## Saturday, 25 January 2014

### When the Choi representation of a channel is seperable

Let $\X$ and $\Y$ be complex Euclidean spaces, and let $\Phi\in\Channel(\X,\Y)$ be a channel.
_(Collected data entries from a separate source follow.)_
Formula  Symmetry  System  Theory  Result
La8P3Se5  R-3m  -  r2SCAN+rVV10  mean atoms-in-molecules (AIM) charge on La 1.61 e; mean atoms-in-molecules (AIM) charge on P -1.89 e; mean atoms-in-molecules (AIM) charge on Se -1.45 e
TiRhSn  P-62m  119Sn Mössbauer spectrum  r2SCAN  δ(Sn) relative to CaSnO₃ or SnO₂ 1.51 mm/s; Mössbauer quadrupole splitting of tin -1.11 mm/s; electric field gradient Vzz at Sn 13.3 ×10²¹ V/m²
Pb₂OsF₈  P1̄  -  r2SCAN+rVV10  electron density-of-states effective mass 29 m_e; effective conduction band density of states (300 K) 3.9e+21 cm⁻³; energy separation to the next conduction band of the same spin 0.00 eV; effective mass of holes 42 m_e; mh* (∥ layers) 36 m_e; DOS effective mass m*_DOS (holes) 19 m_e
CoNi₂Ir₃  C2/m  -  r2SCAN  mean atoms-in-molecules (AIM) basin volume for Co 10.0 Å^3; mean atoms-in-molecules (AIM) basin volume for Ni 10.4 Å^3; mean atoms-in-molecules (AIM) basin volume for Ir 15.3 Å^3
MnIn₃O₆  R3̄  -  r2SCAN+U  magnetic moment per atom 0.40 μ_B/atom
CaMg₉Zn₃  C2/m  -  r2SCAN  volume 21.2 Å³/atom
NpOS  P4/nmm  -  r2SCAN  N(EF) including spin-orbit coupling 0.05 per eV per atom
Ti3Au2In3  P-62m  -  r2SCAN  Ti 3d partial density of states at the Fermi level per eV per Ti atom 1.13; Au 5d partial density of states at the Fermi level per eV per Au atom 0.10; In 5s partial density of states at the Fermi level per eV per In atom 0.043; In 5p partial density of states at the Fermi level per eV per In atom 0.21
Computed values

| Crystal | Space group | Functional | Remark | Energy of mixing from Zr2TiN2 and Hf2TiN2 in the C2/m structure [meV/atom] |
|---|---|---|---|---|
| HfZr3Ti2N4 | Cm | r2SCAN-L | doubtful: it includes the strain energy of another functional's geometry | -1.123 |
| HfZrTiN2 | Cm | r2SCAN+rVV10 | doubtful: it includes the strain energy of another functional's geometry | 2.618 |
NbWS₂Se₂ (P3m1, no. 156), +3% biaxial strain in the (0001) plane
functional: PBE+D3(BJ)
out-of-plane strain ε_⊥ for the (0001) orientation: -0.867 %

ordered Ge₀.₇₅Si₀.₂₅ (R3̄m, no. 166), +3% biaxial strain in the (0001) plane
functional: GGA-PBEsol
out-of-plane strain ε_⊥ for the (0001) orientation: -1.139 %

In3GaTe2S2 (P3m1), -0.75% biaxial strain in the (0001) plane
functional: r2SCAN+D3(BJ)
out-of-plane strain ε_⊥ for the (0001) orientation: 0.467 %

Ge₂VSbTe₅ (P3m1, no. 156), -0.8% biaxial strain in the (0001) plane
functional: rev-vdW-DF2
out-of-plane strain ε_⊥ for the (0001) orientation: 0.682 %

Pb₂W (P6₂22, no. 180), +2% biaxial strain in the (0001) plane
functional: GGA-PBEsol
out-of-plane strain ε_⊥ for the (0001) orientation: -1.591 %

Ga5PAs4 (R3m), +1% biaxial strain in the (0001) plane
functional: r²SCAN
out-of-plane strain ε_⊥ for the (0001) orientation: -0.431 %

TiSiC₂ (R3m, no. 160), -1.5% biaxial strain in the (0001) plane
functional: GGA-PBEsol
out-of-plane strain ε_⊥ for the (0001) orientation: 0.811 %

ZnSiN₂ (R3m, no. 160), +0.5% biaxial strain in the (0001) plane
functional: GGA-PBE
out-of-plane strain ε_⊥ for the (0001) orientation: -0.236 %

Al₃CuAg (P3m1, no. 156), -2.4% biaxial strain in the (0001) plane
functional: GGA-PBEsol
out-of-plane strain ε_⊥ for the (0001) orientation: 2.045 %

MoTaSe₄ (P6̄m2, no. 187), +2.4% biaxial strain in the (0001) plane
functional: rev-vdW-DF2
out-of-plane strain ε_⊥ for the (0001) orientation: -0.949 %

Mn₂SrAs₂ (P3̄m1, no. 164), -0.8% biaxial strain in the (0001) plane
functional: GGA-PBE
out-of-plane strain ε_⊥ for the (0001) orientation: 0.436 %

ordered GaTe₀.₅Se₀.₅ (P3m1, no. 156), +2.4% biaxial strain in the (0001) plane
functional: PBE+D3(BJ)
out-of-plane strain ε_⊥ for the (0001) orientation: -1.711 %

TiMnO₃-II, -1.5% biaxial strain in the (0001) plane
functional: r²SCAN
out-of-plane strain ε_⊥ for the (0001) orientation: 1.479 %

ordered Ga₀.₅Al₀.₅P (R3m, no. 160), -3% biaxial strain in the (0001) plane
functional: GGA-PBE
out-of-plane strain ε_⊥ for the (0001) orientation: 1.106 %

MoTiS₂Se₂ (P3m1, no. 156), +4.5% biaxial strain in the (0001) plane
functional: rVV10
out-of-plane strain ε_⊥ for the (0001) orientation: -2.341 %

Ga₂Rh₃La (P6/mmm, no. 191), -2% biaxial strain in the (0001) plane
functional: GGA-PBEsol
out-of-plane strain ε_⊥ for the (0001) orientation: 1.688 %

WC gives Ba6ScPbO2 [Fm-3m] (remark: doubtful: it includes the strain energy of another functional's geometry) a Ba3ScO–Ba3PbO mixing energy (Pm-3m endmembers as reference) of 38.93 meV per atom.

{"compound": "NdAlBi2", "space_group": "Pm", "method": "r2SCAN+rVV10", "remark": "4f moments left out", "magnetization M [μ_B/atom]": 0.00}
{"compound": "Ba2PI", "space_group": "R-3m", "method": "r²SCAN", "magnetization M [μ_B/atom]": 0.00}
{"compound": "Al2V2S5", "space_group": "R-3m", "method": "r2SCAN+rVV10", "largest local moment [μB]": 2.32, "Js [T]": 0.00, "energy of the lowest non-ferromagnetic order relative to the ferromagnetic state [meV per magnetic atom]": -135}
{"compound": "Cr2Se2S", "space_group": "P-1", "method": "HSE", "theoretical band gap Eg [eV]": 0.68}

Calculated properties

crystal	case	theory	remark	kt² [%]
wurtzite AlN with Hf on 6.25% of the cation sites and compensating vacancies on 2.08% of the cation sites	(0001) film at 0% biaxial strain, one quasi-random Al44Hf3N48 cell	DFT (PBEsol)	the same calculation in r2SCAN+rVV10 missed its lab check	10.3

Simulation summary

Calculations on Gd2Te4O11 (C2/c) with DFT-r2SCAN yield a B0 of 59 GPa.
With DFT-r2SCAN, we obtain for Pt₈Cr (I4/mmm, No. 139) a B0 of 258 GPa.
With DFT-r2SCAN, we obtain for Y3Ag4Al2 (C2/m) a B0 of 77 GPa.
Calculations on BiInMg₄ (P4/mmm, No. 123) with DFT-r2SCAN yield a B0 of 40 GPa.
With DFT-r2SCAN, we obtain for Mo₃Y₂O₁₂ (P-42₁m, No. 113) a B0 of 66 GPa.
Calculations on α-Tb₂S₃ with DFT-r2SCAN yield a B0 of 86 GPa.
Calculations on CdMg₂SeS₂ (Cmc2₁, No. 36) with r²SCAN+rVV10 yield a B0 of 58 GPa.
As measured, BeSe (F-43m) has a bulk modulus of 92.2 GPa. Calculations on BeSe (P4₂/mnm, No. 136) with DFT-r2SCAN yield a B0 of 73 GPa.
With DFT-r2SCAN, we obtain for Al₄AuPd₃La₂ (P-4m2, No. 115) a B0 of 103 GPa.
With DFT-r2SCAN, we obtain for Zn₂Rh₄TiSi (P4/mmm, No. 123) a B0 of 223 GPa.
With DFT-r2SCAN, we obtain for CaPtIn (Pnma) a B0 of 82 GPa.
With DFT-r2SCAN, we obtain for ZrTiPdCu (P4mm) a B0 of 140 GPa.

A positive operator $P\in \Pos(\X\otimes\Y)$ is separable if and only if there exists a positive integer $m$ and positive semi definite operators
$Q_1,Q_2, \dots, Q_m\in\Pos(\X) \ \ \text{and} \ \ R_1,R_2, \dots, R_m\in\Pos(\Y)$
such that
$P=\SUM{j=1}{m}Q_j\otimes R_j$
Denote by $\Sep(\X : \Y)$ the collection of all such separable operators.

Theorem:

The following two properties are equivalent:
1. For every complex Euclidean space $\Z$ and everydensity operator $\rho\in\Density(\X\otimes\Z)$, it holds that $\bigl(\Phi\otimes \I_{\Lin(\Z)}\bigr)(\rho) \in \Sep(\Y:\Z)$.
2. $J(\Phi) \in \Sep(\Y:\X)$.

Proof:

Recall that the Choi representation $J(\Phi)$ can be expressed as
$J(\Phi)=(\Phi\otimes\I_{\Lin(\X)})(\vec(\I_{\X})\vec(\I_{\X})^\ast).$
Now first assume that property 1 holds, and let $\Z=\X=\mathbb{C}^\Sigma$ and consider the density operator $\rho\in\Density(\X\otimes\X)$ given by
$\rho=\frac{1}{|\Sigma|}(\vec(\I_\X)\vec(\I_\X)^\ast).$
The assumption of property 1 then reads
$(\Phi\otimes\I_{\Lin(\X)})(\vec(\I_\X)\vec(\I_\X)^\ast)\in\Sep(\Y:\X),$
implying that $J(\Phi)\in\Sep(\Y : \X)$, which is the claim of property 2

Instead, now assume that property 2 holds so that 2: $J(\Phi) \in \Sep(\Y:\X)$. Then by the Woronowicz-Horodecki criterion this statement is equivalent to one where for every complex Euclidean space $\Z$ and every positive map $\Xi\in\Trans(\Y,\Z)$
$(\Xi\otimes\I_{\Lin(\X)})(J(\Phi))\in\Pos(\Z\otimes\X).$

Substituting the expression recalled above for $J(\Phi)$ then gives
\begin{align*} (\Xi\otimes\I_{\Lin(\X)})(J(\Phi))&=(\Xi\otimes\I_{\Lin(\X)})(\Phi\otimes\I_{\Lin(\X)})(\vec(\I_{\X})\vec(\I_{\X})^\ast) \\ &=(\Xi(\Phi)\otimes\I_{\Lin(\X)})(\vec(\I_{\X})\vec(\I_{\X}^\ast))\\ &=J(\Xi(\Phi)). \end{align*}

Hence, $J(\Xi(\Phi))\in\Pos(\Z\otimes\X)$. This implies that there exists a complex Euclidean space $\W$ an an operator $A\in\Lin(\X,\Z\otimes\W)$ such that
$\Xi(\Phi)(X)=\tr_{|W}(AXA^\ast)$
for all $X\in\Lin(\X)$. Consider any $\rho\Density(\X\otimes\Z)$. Then
$(\Xi\otimes\I_{\Lin(\X)})(\Phi\otimes\I_{\Lin(\X)})(\vec(\I_{\X})\vec(\I_{\X})^\ast)(\rho)\in\Pos(\Z\otimes\X),$
which should imply that $(\Phi\otimes\I_{L(\Z)})(\rho)\in\Sep(\Y:\Z)$ by the Woronowicz-Horodecki criterion.